According to data compiled by the National Association of Realtors®, the average home listing price in 2016 was a whopping $412,222.94. While this number is only an average figure and not relevant to the myriad of real estate market areas across the nation that may reflect much different numbers, it is a very real reminder that buying a home is a large investment that should be taken very seriously. So it stands to reason that buyers should use every avenue available to find out as much about any home they are considering before moving forward with a purchase offer. 

Start with seller disclosures and listing information

Prospective buyers who take the time to carefully study each home's listing information and any available disclosure documents provided by the buyer can learn many things about each home they are considering. When doing this, make sure that you pay particular attention to any details that offer clues to the actual condition and repair history of the home, including: 

  • Dates and types of repairs and renovations
  • Ages of major systems and appliances
  • Mentions of fire, flood, or other serious damage

In addition to helping you better understand the home's history, this type of information can also be helpful when searching for additional information from other sources, like those available through public records. 

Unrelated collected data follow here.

DFT results

Formula, Space group, System, Method, Remark, Result, experiment
Li2AlGaTe4, "I-4, No. 82", -, GW (G₀W₀@PBE), -, calculated bandgap 2.68 eV, -
NaCl-type indium(III) arsenide, -, -, DFT-PBEsol, -, lattice parameter along the a axis 5.642 Å; density 7.016 g cm⁻³; nearest-neighbor distance averaged over all atoms 2.821 Å; closest atom–atom distance 2.821 Å, InAs (F-43m): density = 5.67 g/cm³
Ru2P (diruthenium phosphide), "Fm-3m, No. 225", -, DFT-r2SCAN, -, ΔEf -0.36 eV/atom, -
IrNi2Cu, Pmmm, -, MACE-MPA-0 (machine-learned potential), -, mean atomic volume 12.2 Å^3/atom, -
Al5InN6, "P2/m, No. 10", "neutral Al vacancy defect (Vac_Al) (site 3 of 3), cell size N_atoms = 24", DFT-PBEsol, "doubtful: the moment doesn't fit the electron count, so bands are partly filled on this k-mesh", net spin magnetic moment per cell 0.802 Bohr magnetons; maximum local spin moment 0.093 Bohr magnetons, -
RhCo4Ni2, "R3m, No. 160", -, SevenNet-l3i5 (machine-learned potential), -, C44 74.38 GPa, -
Co, Fm-3m, "(111) surface, 22.0 Å film", DFT-PBE, doubtful: it includes the strain energy of another functional's geometry, surface energy per unit area 2.11 J/m², "Co (Fm-3m): mean surface energy = 1.95 J/m² (solid-vapour, near melting point)"
Hf2Zr2S4TeSe3, "P1, No. 1", -, rSCAN, doubtful: it includes the strain energy of another functional's geometry, ΔEf -1.28 eV/atom, -
AlP (aluminium phosphide), "Imm2, No. 44", "neutral Al vacancy defect (Vac_Al), -1% biaxial strain in the (110) plane, 32-atom supercell", DFT-PBEsol, "doubtful: the moment doesn't fit the electron count, so bands are partly filled on this k-mesh", net spin magnetic moment per cell 1.889 Bohr magnetons; maximum local spin moment 0.178 Bohr magnetons, -
Sn3Ge2, "P4/mbm, No. 127", -, DFT-PBE, -, lattice parameter along the a axis 8.078 Å; lattice parameter c 3.751 Å; density 6.802 g cm⁻³; nearest-neighbor distance averaged over all atoms 3.037 Å; closest atom–atom distance 3.017 Å, -
TiNbMo2, "C2/m, No. 12", "neutral Ti-on-Mo antisite (Ti_Mo), 32-atom simulation cell, with respect to the elemental phases", PET-OMat-S (machine-learned potential), -, ΔEf 0.10 eV, -
PtNi2Al3(0 1 0), "Cmmm, No. 65", 18.5 Å thick layer, DFT-PBEsol, -, nearest-neighbor distance averaged over all atoms 2.497 Å; vertical distance between the film's topmost and bottommost nuclei 16.77 Å; closest atom–atom distance 2.425 Å, -
C15 ScIr2, Fd-3m, "Pt substituting for Ir, 6.25% Pt", DFT-PBE, -, mean density of states in a window of roughly ±0.4 eV centred on EF 0.774 states/eV per atom, -
ZrMo2, I41/amd, "Ti substituting for Zr, under -0.8% of biaxial strain in the (001) plane, 1 in 8", DFT-PBEsol, -, mean density of states in a window of roughly ±0.4 eV centred on EF 0.634 states/eV per atom, -
KAuCl4 (potassium gold(III) chloride), "I4/mcm, No. 140", "(1 0 0)-oriented surface, 3.5 Å thick layer", PW91, doubtful: it includes the strain energy of another functional's geometry, surface energy per unit area 0.09 J/m², -
FeB-type hafnium monosilicide(0 1 0), "Pnma, No. 62", 5.6 Å thick layer, DFT-PBEsol, -, workfunction 3.88 eV, -
Bi6TeSe5, P3m1, "neutral Se vacancy (site 5 of 5), 36-atom cell", DFT (LDA), -, calculated energy gap between occupied and unoccupied states 0.017 eV, -
ZnCuSn6O8, "I4mm, No. 107", -, r2SCAN+rVV10, -, calculated bandgap 0.00 eV, -
SnSiO4(0 1 0), "Cmmm, No. 65", 9.7 Å thick layer, DFT-PBE, -, calculated bandgap 1.27 eV, -
Ru2RhPt, Pmm2, -, DFT-PBEsol, -, lattice parameter along the a axis 2.711 Å; lattice parameter b 4.337 Å; lattice parameter c 4.692 Å, -
rock-salt magnesium selenide, -, "neutral O at an interstitial site (O_i), cell size N_atoms = 32", DFT (LDA), -, calculated largest gap near EF 1.690 eV; calculated energy gap between occupied and unoccupied states 1.690 eV, "undoped MgSe (zinc blende, F-43m): band gap = 4.05 eV (300 K)"
InTe (indium(II) telluride), "I4/mcm, No. 140", "Sb at the In position (Sb_In) (10-fold site), 1 of 16 replaced", optB88-vdW, doubtful: it includes the strain energy of another functional's geometry, substitution energy E_sub 1.88 eV, -
TaMo3Se8, "Cm, No. 8", "free-standing 2D crystal, 2-layer slab", r2SCAN+SOC, -, calculated bandgap 0.00 eV, -
CsSeO4(0 0 1), "I41/amd, No. 141", 3.6 Å thick layer, DFT-r2SCAN, -, mean density of states in a window of roughly ±0.2 eV centred on EF 1.563 states/eV per atom, -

Search out more details through land and zoning records

Many buyers are not aware of the wealth of information that public land and zoning records can provide for most homes. To begin, contact your local recorder of deeds where you will be able to obtain copies of: 

  • Property deeds, including deeds of trust, quit claim deeds, and general warranty deeds
  • Plats and surveys
  • Information on subdivision covenants and restrictions
  • Records of legal actions involving the home, such as those relating to a foreclosure 

Since most county property records are filed by date for each address, using any dates noted in the disclosure documents can help you better focus your search. While a recorder of deeds will be able to provide copies of any records they have, for a nominal printing fee, they are not attorneys and will not be able to offer advice or opinions about any property you are seeking information on.

Once you have obtained all relevant records from your county recorder of deeds, the next place to look is at your local zoning office, if applicable. These offices typically keep records of building permit applications, actual permits issued, any inspections related to the permits, and zoning information, as well as any nuisance or non-compliance violations that may have been issued.